#71 Rigging

Rigging looks like an easy operation that requires no particular skill or experience. But if you have an idea that just anybody can do it, you are wrong. Too many workers have lost fingers or hands or have suffered more serious injuries because they though, “Anybody can do that”. Remember:


  1. Name one member of the crew to act as the signal person, and instruct the equipment operator to recognize signals from that person only. The signal person must be careful not to order a move until he/she has received the “all ready” signal from each member of the crew.
  2. Each rigger must be sure they are in the clear before he/she gives an “all ready” to the signal person. When you have positioned the sling or choker you are using, release it if possible, before you give the “all ready” signal.

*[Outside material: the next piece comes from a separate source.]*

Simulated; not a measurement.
{"formula": "Mn2FeNi", "space_group": "P4mm", "property": "Bader charges", "method": {"name": "r²SCAN, with Bader's analysis of the density", "program": "our DFT code", "known_error": "In our tests on over 100 crystals, our DFT code's and VASP's mean charges of an element differed by 0.01 e in the median, and by about 0.3 e at most, in perchlorates, where our DFT code's match a calculation with all the electrons."}, "notes": ["Sites are numbered by element in the order of the structure's list, and are given only where an element's atoms differ by 0.05 e or more.", "A Bader charge is not an oxidation state: in a salt it's usually smaller, and in an alloy it also counts how the atoms share the space.", "Our own script averages the atoms' charges, and gives any maximum of the density on a bond between two like atoms of a non-metal or metalloid to those atoms.", "Electrons between the atoms, as in an electride, count as an atom's unless the density has a maximum there.", "The remaining notes are on the crystal's structure and ground state.", "r²SCAN puts the magnetic metals Cr, Fe and Co too low in energy beside many of their compounds, so one that has been made can seem unstable, most of all where that element is among its competing phases.", "r²SCAN can give a metal moments that are too large, or that the real one lacks, and can choose the wrong order.", "r²SCAN's large moments on Mn made several metals' volumes over 5% too large in our tests."], "caution": "The crystal's structure or ground state is in some doubt; see the notes after the results.", "structure": {"cell": {"a": 2.734, "c": 6.821}, "sites": [["Mn", "1a", 0, 0, 0], ["Mn", "1b", 0.5, 0.5, 0.2782], ["Fe", "1a", 0, 0, 0.5324], ["Ni", "1b", 0.5, 0.5, 0.7553]], "relaxed_in": "r²SCAN", "starting_structure": "a calculated one from the Alexandria database"}, "values": {"mean_charges_e": {"Mn": 0.22, "Fe": 0.08, "Ni": -0.52}, "charges_of_unlike_sites_e": {"Mn1": 0.33, "Mn2": 0.11}, "mean_basin_volumes_Å3": {"Mn": 12.9, "Fe": 12.2, "Ni": 13.1}}, "ground_state": {"method": "r²SCAN", "program": "our DFT code", "energy_above_hull_meV_per_atom": 58, "magnetic_order": "antiferromagnetic"}, "notes_on_the_results": {"notes": ["The remaining notes are on the crystal's structure and ground state.", "The crystal's relaxation moved far from the starting structure.", "The crystal's relaxation began in space group Pmm2 with 4 atoms in the primitive cell, and ended within 0.03 Å of the higher symmetry of space group P4mm."]}, "run_times": {"this_property": ["Our DFT code, r²SCAN single point with Bader charges (8 atoms, 900 k-points, spin-polarised): 73 s on 4 vCPUs (Intel Xeon)."]}}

  3. If you must hold it in position, be sure your hand is clear of pinch points. In fact, your hand should be far enough away so there is no possibility of a frayed wire catching your glove and jerking your hand into a pinch point.

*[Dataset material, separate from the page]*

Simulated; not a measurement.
{"formula": "CaPt6CuB2", "space_group": "P6/mmm", "property": "plasma frequency and Fermi velocity", "method": {"name": "r²SCAN", "program": "The DFT code and BoltzTraP2 26.3.1", "known_error": "In our tests on 28 metals, its plasma frequencies missed the measured ones by 13% in the median and were mostly too high, most of all in the magnets Fe and FeSn, at 1.7 and 2.6 times the measured."}, "notes": ["BoltzTraP2 interpolated the bands from 133 irreducible k-points. The sums over the Fermi surface are at 300 K, without spin–orbit coupling. The plasma frequency is Drude's, unscreened. All electrons are taken to have one mean free path λ, which isn't calculated. Correlations that make electrons heavier are left out."], "values": {"plasma_frequency_eV": 5.87, "rms_fermi_velocity_1e5_m_per_s": 8.13, "resistivity_times_mean_free_path_1e-16_ohm_m2": 12.1, "lowest_plasma_frequency_eV": 4.94, "highest_plasma_frequency_eV": 7.38, "resistivity_times_mean_free_path_along_best_axis_1e-16_ohm_m2": 8.33, "resistivity_times_mean_free_path_along_worst_axis_1e-16_ohm_m2": 15.6}, "structure": {"cell": {"a": 5.501, "c": 5.571}, "sites": [["Ca", "1a", 0, 0, 0], ["Pt", "6i", 0.5, 0, 0.2615], ["Cu", "1b", 0, 0, 0.5], ["B", "2c", "1/3", "2/3", 0]], "relaxed_in": "r²SCAN", "starting_structure": "a calculated one, made by putting other elements into a structure from the Materials Project or the Crystallography Open Database and relaxing it with the learned potential PET-OMat"}, "ground_state": {"method": "r²SCAN", "program": "dft", "energy_above_hull_meV_per_atom": 48, "magnetic_order": "none"}, "notes_on_the_results": {"notes": ["The plasma frequency is 4.94 eV in the ab plane and 7.38 along c, with a root mean square of 5.87. On their own k-mesh, these sums have 0.29 states per eV and atom at the Fermi level.", "The resistivity times λ is 15.6 × 10⁻¹⁶ Ω m² in the ab plane and 8.33 along c, with a harmonic mean of 12.1."]}, "run_times": {"this_property": ["r²SCAN single point with band energies (10 atoms, 7×7×7 k-mesh, bands at 60 k-points): 14 s on 4 vCPUs (AMD EPYC).", "r²SCAN single point with band energies, 2 runs (10 atoms, 7×7×7 k-mesh): 9 s (bands at 133 k-points) and 15 s (bands at 320 k-points) on 16 vCPUs (AMD EPYC).", "BoltzTraP2, band interpolation and Boltzmann transport, 2 runs (10 atoms, 8 bands): 17 s (60 irreducible k-points) and 20 s (133 irreducible k-points) on 4 vCPUs (AMD EPYC).", "Together these used 9.8 vCPU-minutes."]}}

  4. Watch out for the roll or swing of the load. Since it is almost impossible to position the hook exactly over the load center, there will almost always be a swing or roll. Anticipate the direction of the swing or roll and work away from it.
  5. Never place yourself between material, equipment or other stationary objects and the load. Also, stay away from stacked material that may be knocked over by a swinging load.
  6. Never stand under the load and keep from under the boom as much as possible. Chances are that nothing will break, but something might.
  7. Look over the place where the load is to be set. Remove unnecessary blocks or other objects that might fly up if struck by the load.


When lowering or setting the load, be sure your feet and all other parts of your body are out from under. Set the load down easily and slowly so that if it rolls on the blocking, it will be a slow shift that you can get away from.